“When I were a lad,” I found that a love of trains helped with my
geography and geography helped me with my love of trains. I gained a little
classroom kudos by knowing where places were [those that had sheds, anyway],
and getting around the country a bit at a relatively early age probably even
earned me a few test marks from time to time.
It just grew and grew
until I was a lifer as far as trains were concerned and a geographer, to boot.

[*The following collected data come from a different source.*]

## CuB2C8N8 [C2/m], sheet, 1 layer
r2SCAN+D3(BJ)-ATM results
electron affinity: 7.40 eV

## TiIrSi [P31m], neutral Ti-on-Ir antisite, 27-atom cell
HSE06 results
remark: doubtful: the average over energy may be far from the value at the Fermi level itself, and can even change the other way
D(E) averaged from about 0.4 eV below to about 0.4 eV above E_F: 0.332 states/eV per atom

## MgCd3ZnTe5 [Cm, No. 8], neutral Te-site vacancy (next to 3 Cd and 1 Mg), 30-atom supercell, referenced to the pure elements
PBEsol results
remark: doubtful
E_form: 2.61 eV

## HgSnBi2 [Fm-3m, No. 225], (110) facet, 13.5 Å thick layer
WC results
remark: doubtful: it includes the strain energy of another functional's geometry
surface energy γ: 0.41 J/m²

## Lu5Si3 [P6_3/mcm, No. 193], neutral Si-site vacancy, 32-atom simulation cell
PBEsol results
D(E) averaged from about 0.4 eV below to about 0.4 eV above E_F: 0.619 states/eV per atom

## La2RhBi4 [P-4m2, No. 115], neutral Bi-site vacancy (site 3 of 3), 28-atom simulation cell
HSE06 results
D(E) averaged from about 0.4 eV below to about 0.4 eV above E_F: 0.527 states/eV per atom

## C15 Mg2Th, neutral B in an interstitial position, 24-atom cell, Mg-rich growth conditions
MS-PBEl results
remark: doubtful: it includes the strain energy of another functional's geometry
E_form: 1.07 eV

## Rh2Sb [Pnma, No. 62], (100) facet, 11.4 Å thick layer
HSE06 results
D(E) averaged from about 0.4 eV below to about 0.4 eV above E_F: 0.558 states/eV per atom

## CaPb [P4/mmm, No. 123], (110) facet, 10.1 Å thick layer
PBEsol results
work function: 2.97 eV

## AlB2N3 [Pm], neutral Al vacancy (site 1 of 2), 48-atom cell
AM05 results
M_tot per cell: 2.964 μ_B
maximum local spin moment: 0.519 μ_B

## VN [I4_1md, No. 109], (110) facet, 4.7 Å thick layer
HISS results
VBM depth below vacuum: 3.92 eV

## La4Sn3 [I-43d], Ca substituting for La, 12.5% Ca
HSE06 results
D(E) averaged from about 0.4 eV below to about 0.4 eV above E_F: 0.531 states/eV per atom

## MoAl4 [Cm, No. 8], Cd atom occupying a Mo lattice site (10-fold site), substitution level 1/6
HSE06 results
remark: doubtful: it includes the strain energy of another functional's geometry
substitution energy E_sub: 3.09 eV

## Cd3Se2Te [Imm2, No. 44], P atom occupying a Se lattice site, substitution level 1/10
MACE-MPA-0+D3(BJ) (machine-learned potential) results
substitution energy E_sub: 1.23 eV

## Zr4Ti3N7 [P-1, No. 2], neutral antisite Ti on the Zr sublattice (site 1 of 2), 28-atom supercell, referenced to the pure elements
AM05 results
remark: doubtful: it includes the strain energy of another functional's geometry
E_form: 0.39 eV

## Sc3Au2CuZn3 [P-62m, No. 189]
LDA results
D(E) averaged from about 0.2 eV below to about 0.2 eV above E_F: 0.650 states/eV per atom

## PtNiGe2 [P2_1/m, No. 11]
rev-vdW-DF2 results
D(E) averaged from about 0.4 eV below to about 0.4 eV above E_F: 0.357 states/eV per atom

## NiCu5 [P-3m1], (10-10) surface, 8.7 Å film
LDA results
remark: doubtful: it includes the strain energy of another functional's geometry
surface energy γ: 2.61 J/m²

## In5P3AsSb [Cm, No. 8]
r2SCAN+D4 results
calculated largest energy gap near the Fermi level: 0.298 eV
calculated E_LUMO − E_HOMO: 0.298 eV

## MgPtSn [F-43m, No. 216], neutral Mg-site vacancy, 24-atom supercell, referenced to the pure elements
MS2 results
remark: doubtful: it includes the strain energy of another functional's geometry
E_form: 2.50 eV

## La4Y4Bi3Sb [I4mm, No. 107]
HISS results
calculated electronic band gap: 0.00 eV

## InGaAl4Sb6 [Pm], neutral Ga-on-Sb antisite (site 4 of 6), 48-atom cell, from the pure elements
PBEsol results
remark: doubtful
E_form: 1.77 eV

## GaAl2P2Sb [I-4m2, No. 119], (100) facet, 8.0 Å thick layer
PBEsol results
electron affinity: 4.32 eV

## BaSrRu2O6 [I-42m, No. 121], (100) facet, 11.1 Å thick layer
r2SCAN results
mean nearest-neighbor separation: 2.072 Å
film thickness (nucleus to nucleus): 10.55 Å
minimum distance between any two atoms: 1.835 Å

## ScZr3Co8 [R3m, No. 160], Lu atom occupying a Sc lattice site, substitution level 1/4
PET-OMat-S (machine-learned potential) results
substitution energy E_sub: 0.26 eV

## B11 TiAg [P4/nmm, No. 129]
r2SCAN results
D(E) averaged from about 0.4 eV below to about 0.4 eV above E_F: 0.518 states/eV per atom

## CaH4O2BrCl [Cm]
HSE06 results
remark: doubtful: it includes the strain energy of another functional's geometry
excess enthalpy over a mechanical mixture of C2/m CaH4O2Br2 and C2/m CaH4O2Cl2: 2.157 meV per atom

## IrPt [I4_1/amd, No. 141], (001) facet, 15.5 Å thick layer
HSE06 results
calculated electronic band gap: 0.00 eV

## NiSeS [P2_13, No. 198], (001) facet, 5.7 Å thick layer
r2SCAN+rVV10 results
electron affinity: 5.17 eV

## Cu4Zn4Al [I4/mmm, No. 139], Au atom occupying a Zn lattice site, substitution level 1/12
SevenNet-l3i5 (machine-learned potential) results
substitution energy E_sub: -0.27 eV

## SrAg2Al5 [Immm, No. 71]
HSE06 results
D(E) averaged from about 0.4 eV below to about 0.4 eV above E_F: 0.256 states/eV per atom

## ScNbN2 [P6_3/mmc, No. 194]
HISS results
calculated electronic band gap: 0.67 eV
Simulation summary

crystal  symmetry  system  method  remark  result  experiment
Fe<sub>2</sub>RuB<sub>3</sub>  R32, rhombohedral  -  r2SCAN meta-GGA  -  DOS near E<sub>F</sub> (about ±0.2 eV) 0.359 states/eV per atom; arithmetic mean of the Voigt and Reuss shear moduli 181.1 GPa; Young's modulus (Voigt–Reuss–Hill average) 454.2 GPa; second-order elastic constant C<sub>11</sub> 495.6 GPa; second-order elastic constant C<sub>12</sub> 182.5 GPa; second-order elastic constant C<sub>13</sub> 190.7 GPa  -
CaFeSi<sub>2</sub>  Cmcm, orthorhombic  at a pressure of 7.5 GPa  mTASK  -  DOS near E<sub>F</sub> (about ±0.2 eV) 0.408 states/eV per atom; max. atomic spin moment m<sub>s</sub> 2.172 μ_B  -
Ta<sub>2</sub>FeIr<sub>3</sub>  Cmmm, orthorhombic  in the unit cell of V<sub>2</sub>FeIr<sub>3</sub>  r2SCAN meta-GGA  -  DOS near E<sub>F</sub> (about ±0.2 eV) 0.402 states/eV per atom; arithmetic mean of the Voigt and Reuss shear moduli 202.9 GPa; Young's modulus (Voigt–Reuss–Hill average) 527.2 GPa; Poisson's ratio (Voigt–Reuss–Hill average) 0.299; longitudinal wave velocity of the polycrystalline aggregate 5.894 km/s; shear sound speed (polycrystalline) 3.156 km/s  -
URuSb<sub>2</sub>  P4/nmm, tetragonal  -  GGA-PBEsol  -  DOS near E<sub>F</sub> (about ±0.2 eV) 1.564 states/eV per atom; spin polarisation near the Fermi level 60.51 %; max. atomic spin moment m<sub>s</sub> 1.219 μ_B  -
Pd3Co2  Cmmm  -  PBEsol+SOC  -  DOS near E<sub>F</sub> (about ±0.2 eV) 1.038 states/eV per atom; max. atomic spin moment m<sub>s</sub> 1.930 μ_B; largest single-atom μ<sub>orb</sub> (magnitude) 0.088 μ_B  -
RuAgCu<sub>2</sub>  P2/m, monoclinic  -  PBEsol+SOC  -  DOS near E<sub>F</sub> (about ±0.2 eV) 0.448 states/eV per atom  -
Ru2AgCu5  P3m1  +1.5% uniaxial strain along [0001]  vdW-DF-cx  -  DOS near E<sub>F</sub> (about ±0.2 eV) 0.805 states/eV per atom  -
PtTe  R-3m  +0.75% shear strain between [11-20] and [1-100]  rev-vdW-DF2  -  DOS near E<sub>F</sub> (about ±0.2 eV) 0.482 states/eV per atom; average Fermi velocity 7.886 10⁵ m/s; strain energy 0.150 meV atom⁻¹; τ 0.274 GPa  -
Ta<sub>2</sub>IrO<sub>6</sub>  P-3m1, trigonal  in the unit cell of Ru<sub>2</sub>IrO<sub>6</sub>  HSE06 hybrid DFT  -  DOS near E<sub>F</sub> (about ±0.2 eV) 0.347 states/eV per atom  -
Pt<sub>2</sub>ZnGe<sub>2</sub>  P-3m1, trigonal  at a pressure of 6 GPa  HSE06 hybrid DFT  -  DOS near E<sub>F</sub> (about ±0.2 eV) 0.221 states/eV per atom  -
CrCo3  P63/mmc  -  r²SCAN+SOC  -  DOS near E<sub>F</sub> (about ±0.2 eV) 1.164 states/eV per atom  -
CoNi  Pmma, orthorhombic  -  HSE06 hybrid DFT  -  DOS near E<sub>F</sub> (about ±0.2 eV) 0.408 states/eV per atom; spin polarisation near the Fermi level -51.17 %; max. atomic spin moment m<sub>s</sub> 2.158 μ_B  CoNi (alloy, Fm-3m): ordered moment = 1.8 μB (for Co, neutron diffuse scattering)
TiNi<sub>3</sub>  Pmmn, orthorhombic  -  GGA-PBEsol  doubtful: the average over energy may be far from the value at the Fermi level itself, and can even change the other way  DOS near E<sub>F</sub> (about ±0.2 eV) 0.495 states/eV per atom  -
Pt<sub>4</sub>GeTe<sub>5</sub>  R-3m, rhombohedral  -  r²SCAN+SOC  -  DOS near E<sub>F</sub> (about ±0.2 eV) 0.471 states/eV per atom  -
Sr2Zn3Cd5  P-4m2  -  LAK  -  DOS near E<sub>F</sub> (about ±0.2 eV) 0.493 states/eV per atom  -
Ni<sub>3</sub>Ga  I4/mmm, tetragonal  uniaxial strain ε = -0.75% along [110]  GGA-PBEsol  doubtful: the average over energy may be far from the value at the Fermi level itself, and can even change the other way  DOS near E<sub>F</sub> (about ±0.2 eV) 1.308 states/eV per atom  -
IrMn<sub>7</sub>  Fm-3m, cubic  uniaxial strain ε = -0.5% along [001]  r2SCAN meta-GGA  -  DOS near E<sub>F</sub> (about ±0.2 eV) 0.728 states/eV per atom; spin polarisation near the Fermi level -44.03 %; max. atomic spin moment m<sub>s</sub> 3.801 μ_B  -
PtPd<sub>2</sub>Al  Fmmm, orthorhombic  -  HSE06 hybrid DFT  -  DOS near E<sub>F</sub> (about ±0.2 eV) 0.322 states/eV per atom  -
LaIrCoO6  P312  at 8 GPa  BLYP  -  DOS near E<sub>F</sub> (about ±0.2 eV) 0.523 states/eV per atom; spin polarisation near the Fermi level 8.25 %; max. atomic spin moment m<sub>s</sub> 0.982 μ_B  -
Sc<sub>4</sub>In<sub>3</sub>Te  Cmmm, orthorhombic  in the unit cell of Sc<sub>4</sub>Bi<sub>3</sub>Te  AM05  -  DOS near E<sub>F</sub> (about ±0.2 eV) 0.826 states/eV per atom  -
Mn3CoSn4  P4/mmm  -  MS0  -  DOS near E<sub>F</sub> (about ±0.2 eV) 0.602 states/eV per atom; spin polarisation near the Fermi level -31.00 %; max. atomic spin moment m<sub>s</sub> 3.904 μ_B  -
Ti<sub>2</sub>InN MAX phase  -  (0001) biaxial strain, ε = +3%  DFT-LDA  -  DOS near E<sub>F</sub> (about ±0.2 eV) 0.582 states/eV per atom  -
Cr<sub>6</sub>WSi  Pm-3, cubic  -  r²SCAN+rVV10  -  DOS near E<sub>F</sub> (about ±0.2 eV) 0.881 states/eV per atom  -
Pt<sub>5</sub>CuP  P4/mmm, tetragonal  (001) biaxial strain, ε = -1.5%  GGA-PBEsol  -  DOS near E<sub>F</sub> (about ±0.2 eV) 0.715 states/eV per atom; strain energy 7.239 meV atom⁻¹; avg. in-plane stress (+ = tension) -5.596 GPa  -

Computed values

LDA run on PbSnSeS [C2] finished: maximum zone-centre vibrational frequency of the computational cell = 198.5 cm⁻¹
PBEsol run on zinc-blende SiGe [F-43m] finished: maximum zone-centre vibrational frequency of the computational cell = 407.2 cm⁻¹, alloy formation energy referenced to the Fd-3m phases of germanium and silicon = 13.96 meV atom⁻¹
PBE run on Li2CdCl4 [Fd-3m] finished: maximum zone-centre vibrational frequency of the computational cell = 322.5 cm⁻¹, ν (Hill average) = 0.346, polycrystalline P-wave velocity = 3.901 km/s, aggregate shear-wave velocity V_S = 1.893 km/s, θ_D^el = 225.1 K
PBE run on 3C-SiC [F-43m] finished: maximum zone-centre vibrational frequency of the computational cell = 802.6 cm⁻¹, alloy formation energy referenced to the Fd-3m phases of carbon and silicon = -271.6 meV atom⁻¹
PBEsol run on Ba2SrPbO [P4/mmm] finished: maximum zone-centre vibrational frequency of the computational cell = 207.5 cm⁻¹
PBEsol run on AlBN2 [R3m] finished: maximum zone-centre vibrational frequency of the computational cell = 1022 cm⁻¹
MACE-MPA-0 (machine-learned potential) run on Ag2NbAsO6 [R32] (remark: doubtful: it relaxed to a cell whose proportions differ from the given one's by over 8%) finished: maximum zone-centre vibrational frequency of the computational cell = 823.4 cm⁻¹, mixing enthalpy with respect to R-3c AgAsO3 and R-3c AgNbO3 = 19.02 meV atom⁻¹
PET-OMat-S (machine-learned potential) run on BaLaBiCl8 [C2] finished: maximum zone-centre vibrational frequency of the computational cell = 239.9 cm⁻¹
PBE run on MgPbHfTiO6 [R3m] finished: maximum zone-centre vibrational frequency of the computational cell = 815.0 cm⁻¹, hole effective mass (harmonic mean over directions) = 1.709 m0
PET-MAD-S 1.6 (machine-learned potential) run on ZrNbB4 [Pmmm] finished: maximum zone-centre vibrational frequency of the computational cell = 749.4 cm⁻¹, mixing enthalpy with respect to P6/mmm ZrB2 and P6/mmm NbB2 = -10.69 meV atom⁻¹
r2SCAN run on ordered Sn0.5Si0.5O2 [Cmmm] finished: maximum zone-centre vibrational frequency of the computational cell = 858.9 cm⁻¹
rigid-ion Morse (force field) run on Sn3GeO8 [I-42m] finished: maximum zone-centre vibrational frequency of the computational cell = 857.7 cm⁻¹
PBE run on InAlSTe [C2] finished: maximum zone-centre vibrational frequency of the computational cell = 401.9 cm⁻¹
r2SCAN run on antiperovskite Ca3NSb finished: maximum zone-centre vibrational frequency of the computational cell = 432.6 cm⁻¹
PBE run on PZO (PbZrO3) [P4mm] finished: maximum zone-centre vibrational frequency of the computational cell = 774.2 cm⁻¹
PET-OMAD-S (machine-learned potential) run on SnPb3S4 [Pm-3m] finished: maximum zone-centre vibrational frequency of the computational cell = 120.5 cm⁻¹
CHGNet 0.3.0 (machine-learned potential) run on VMo2NbO8 [Cmm2] (remark: doubtful: it relaxed to a cell whose proportions differ from the given one's by over 8%) finished: maximum zone-centre vibrational frequency of the computational cell = 620.9 cm⁻¹
PET-OMat-S (machine-learned potential) run on Pb3CdSn2Te4Se2 [Cmmm] finished: maximum zone-centre vibrational frequency of the computational cell = 107.8 cm⁻¹
PBEsol run on ordered In0.25Ga0.25Al0.5N [Pm] finished: maximum zone-centre vibrational frequency of the computational cell = 757.5 cm⁻¹, mixing enthalpy with respect to Pmn21 GaAlN2 and Pmn21 InAlN2 = 20.59 meV atom⁻¹
optB88-vdW run on Cd3HgTe4 [P-43m] finished: maximum zone-centre vibrational frequency of the computational cell = 137.9 cm⁻¹, mixing enthalpy with respect to F-43m CdTe and F-43m HgTe = 3.189 meV atom⁻¹
PBEsol run on yttrium hafnate (Y2Hf2O7) [C2/m] finished: maximum zone-centre vibrational frequency of the computational cell = 859.3 cm⁻¹
PBE run on CsCl-type cesium bromide finished: maximum zone-centre vibrational frequency of the computational cell = 69.66 cm⁻¹
PBE run on defect chalcopyrite zinc gallium selenide [I-4] finished: maximum zone-centre vibrational frequency of the computational cell = 240.6 cm⁻¹
rSCAN run on ordered Al0.5Ga0.5P [P-4m2] finished: maximum zone-centre vibrational frequency of the computational cell = 439.4 cm⁻¹, mixing enthalpy with respect to F-43m AlP and F-43m GaP = 2.461 meV atom⁻¹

One avant-garde branch of my subject in the trendy seventies was that of the
so-called phenomenologists. What it really boiled down to was a belief that you
could not explain the world solely in scientific or objective terms but you had
to also take into account the subjective dimension – how people perceive it.
That was interpreted
as an apparent weakness in the subject and contributed to accusations that
geography wasn’t seriously studying anything very much and gave other
disciplines opportunities to be rather sniffy and dismissive of it as a pseudo-science.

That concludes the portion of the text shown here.